Teams need to aggregate multiple microservice endpoints under one exposed namespace with business-oriented resources and tools. Standardizing authentication, header behavior, and parameter handling at the capability level eliminates duplicated logic in every client. Orchestration and output shaping hide service fragmentation behind consistent contracts.
Pain Points
- Clients must understand internal microservice boundaries to complete a business task
- Authentication and authorization patterns differ across microservices
- Parameter handling and error formats are inconsistent across services
- Every consumer duplicates aggregation and transformation logic
- Service fragmentation is visible to external and AI consumers
- gRPC and event-driven services require format conversion for REST and MCP consumers
Expected Outcomes
- Business-oriented capabilities replace fragmented microservice endpoints
- Consistent contracts and standardized auth across aggregated services
- Orchestration hides internal service boundaries from consumers
- YAML and Protobuf to JSON conversion handled declaratively
- Reduced client complexity for both traditional and AI consumers
Narrative
An organization has decomposed its platform into dozens of microservices. What was once a single business operation—processing an order, onboarding a customer—now spans five or six services with different authentication schemes, parameter conventions, and response formats. Every client team writes its own aggregation layer.
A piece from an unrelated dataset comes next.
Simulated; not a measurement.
{"formula": "Fe7C3", "space_group": "Pnma", "property": "relaxed structure and ground state", "method": {"name": "LAK", "program": "VASP 6.6.1", "in_general": "The crystal is relaxed with density functional theory in VASP, a plane-wave PAW code, using LAK, a meta-GGA functional, with spin. DFT starts from a learned potential's guess (PET-MAD or PET-OMat) where that lies near the starting structure, and from the starting structure too where the guess goes far. A few collinear magnetic orders are tried wherever a moment survives, and the relaxation keeps the starting symmetry unless such an order lowers it. All this is at 0 K, for perfectly ordered crystals, without zero-point energy, spin–orbit coupling, a Hubbard U or long-range dispersion forces. VASP gives the energies, forces and stresses, and our own optimiser moves the atoms and the cell, with the stress corrected for the finite cutoff."}, "values": {"volume_Å3_per_atom": 9.65, "density_g_per_cm3": 7.35, "formation_energy_eV_per_atom": 0.379, "band_gap_eV": 0.0, "magnetic_order": "ferromagnetic", "net_spin_moment_μB_per_formula_unit": 17.18, "largest_atomic_spin_moment_μB": 2.7}, "structure": {"cell": {"a": 4.526, "b": 7.01, "c": 12.163}, "sites": [["Fe", "4c", 0.0639, 0.25, 0.1252], ["Fe", "4c", 0.2492, 0.25, 0.9175], ["Fe", "4c", 0.2461, 0.25, 0.7069], ["Fe", "8d", 0.065, 0.0648, 0.3125], ["Fe", "8d", 0.2499, 0.5668, 0.0234], ["C", "4c", 0.4775, 0.25, 0.0634], ["C", "8d", 0.024, 0.0295, 0.8414]], "relaxed_in": "LAK", "starting_structure": "a calculated one from the Materials Project", "before_relaxation": {"space_group": "Pnma", "cell": {"a": 4.517, "b": 6.857, "c": 11.762}, "sites": [["Fe", "4c", 0.077, 0.25, 0.1279], ["Fe", "4c", 0.2754, 0.25, 0.9123], ["Fe", "4c", 0.3022, 0.25, 0.6994], ["Fe", "8d", 0.058, 0.0637, 0.309], ["Fe", "8d", 0.2476, 0.5663, 0.0162], ["C", "4c", 0.4674, 0.25, 0.0613], ["C", "8d", 0.0436, 0.0261, 0.8521]]}}, "notes_on_the_results": {"notes": ["Relaxed Fe₇C₃: space group Pnma, 40 atoms in the primitive cell, 9.65 Å³ per atom, 7.35 g/cm³", "Neighbours: Fe1 and Fe4 have 3 C at 2.01 to 2.04 Å and 11 Fe at 2.60 to 2.73 Å. Fe2 has 3 C (1 at 2.05 and 2 at 2.07 Å) and 12 Fe at 2.56 to 2.73 Å. Fe3 and Fe5 have 4 C (2 at 2.07 to 2.08 and 2 at 2.46 to 2.53 Å, the nearest two 96 to 147° apart) and 11 Fe at 2.49 to 2.73 Å. C1 and C2 have 8 Fe (6 at 2.01 to 2.08 and 2 at 2.46 to 2.53 Å).", "Formation energy: 0.379 eV per atom, from ferromagnetic bcc Fe (space group Im-3m) and graphite (space group P6_3/mmc).", "Magnetism: ferromagnetic, with a net moment of 17.18 μB per formula unit (μ₀M = 2.075 T). The moments within atomic spheres, whose radii are about 0.4 of each atom's shortest bond and so grow with it, are Fe1 2.41, Fe2 2.70, Fe3 2.70, Fe4 2.36, Fe5 2.69, C1 −0.09, C2 −0.11 μB.", "This is the lowest state found from 33 collinear starts. On the structure relaxed from parallel spins, rougher runs with fewer k-points give the states these energies in meV per Fe, by the share of pairs that are opposed: parallel, 0; none of Fe5–Fe5 at 2.50 Å, all of Fe3–Fe3 at 2.50 Å, all of Fe2–Fe3 at 2.55 Å and all of Fe1–Fe4 at 2.62 Å, +55; none of Fe5–Fe5 at 2.50 Å, none of Fe3–Fe3 at 2.50 Å, none of Fe2–Fe3 at 2.55 Å and all of Fe1–Fe4 at 2.62 Å, +65; all of Fe5–Fe5 at 2.50 Å, all of Fe3–Fe3 at 2.50 Å, none of Fe2–Fe3 at 2.55 Å and none of Fe1–Fe4 at 2.62 Å, +106. With each relaxed and with the full k-points, the best other state lies 32 meV per Fe higher. The list leaves out further states, from +89 up.", "Band gap (LAK): none, so it is a metal. The density of states at the Fermi level, averaged over about 0.1 eV, is 0.38 per eV per atom. Its spin polarisation is 22%, in favour of the minority spin."]}, "run_times": {"this_calculation": ["The learned potential PET-OMat, first guess at the structure, which DFT may not use (40 atoms): 9 s on 4 vCPUs (AMD EPYC).", "VASP, LAK single point (40 atoms, 12 k-points, spin-polarised, light settings): 42 min on 4 vCPUs (AMD EPYC).", "VASP, LAK single point, 34 runs: from 23 min (40 atoms, 60 k-points, light settings) to 4.4 h (80 atoms, 30 k-points, spin-polarised, light settings) on 16 vCPUs, summing to 28 h.", "VASP, LAK single point, 2 runs (spin-polarised): 1.8 h (40 atoms, 126 k-points) and 2.8 h (80 atoms, 40 k-points, light settings) on 32 vCPUs (AMD EPYC).", "The learned potential PET-OMat, finite-difference Hessian to precondition DFT's relaxation, 6 runs (40 atoms): 14 to 22 s each on 4 vCPUs, summing to 1.7 min.", "VASP, LAK relaxation, 6 runs (40 atoms, spin-polarised): from 3.6 h (60 k-points, 8 steps) to 7.1 h (60 k-points, 15 steps) on 32 vCPUs, summing to 31 h.", "VASP, LAK single point with band energies (40 atoms, 120 k-points, bands at 84 k-points, spin-polarised): 2.4 h on 32 vCPUs (Intel Xeon).", "Together these used 1655 vCPU-hours."]}}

The rightsizing begins by aggregating related microservice endpoints under one capability namespace. A small set of business-oriented resources and tools replaces the fragmented service surface. Authentication, header behavior, and parameter handling are standardized at the capability level, so client teams stop duplicating this logic.
Orchestration with sequenced steps coordinates calls across services. Output shaping combines and transforms responses into consistent contracts. YAML and Protobuf payloads are converted to JSON. The internal service architecture is hidden—consumers see clean, business-aligned capabilities.
The result is that both traditional API clients and AI agents interact with business capabilities instead of microservice endpoints. Teams can refactor, merge, or replace underlying services without breaking consumer contracts. The capability layer absorbs the complexity that microservice architectures create.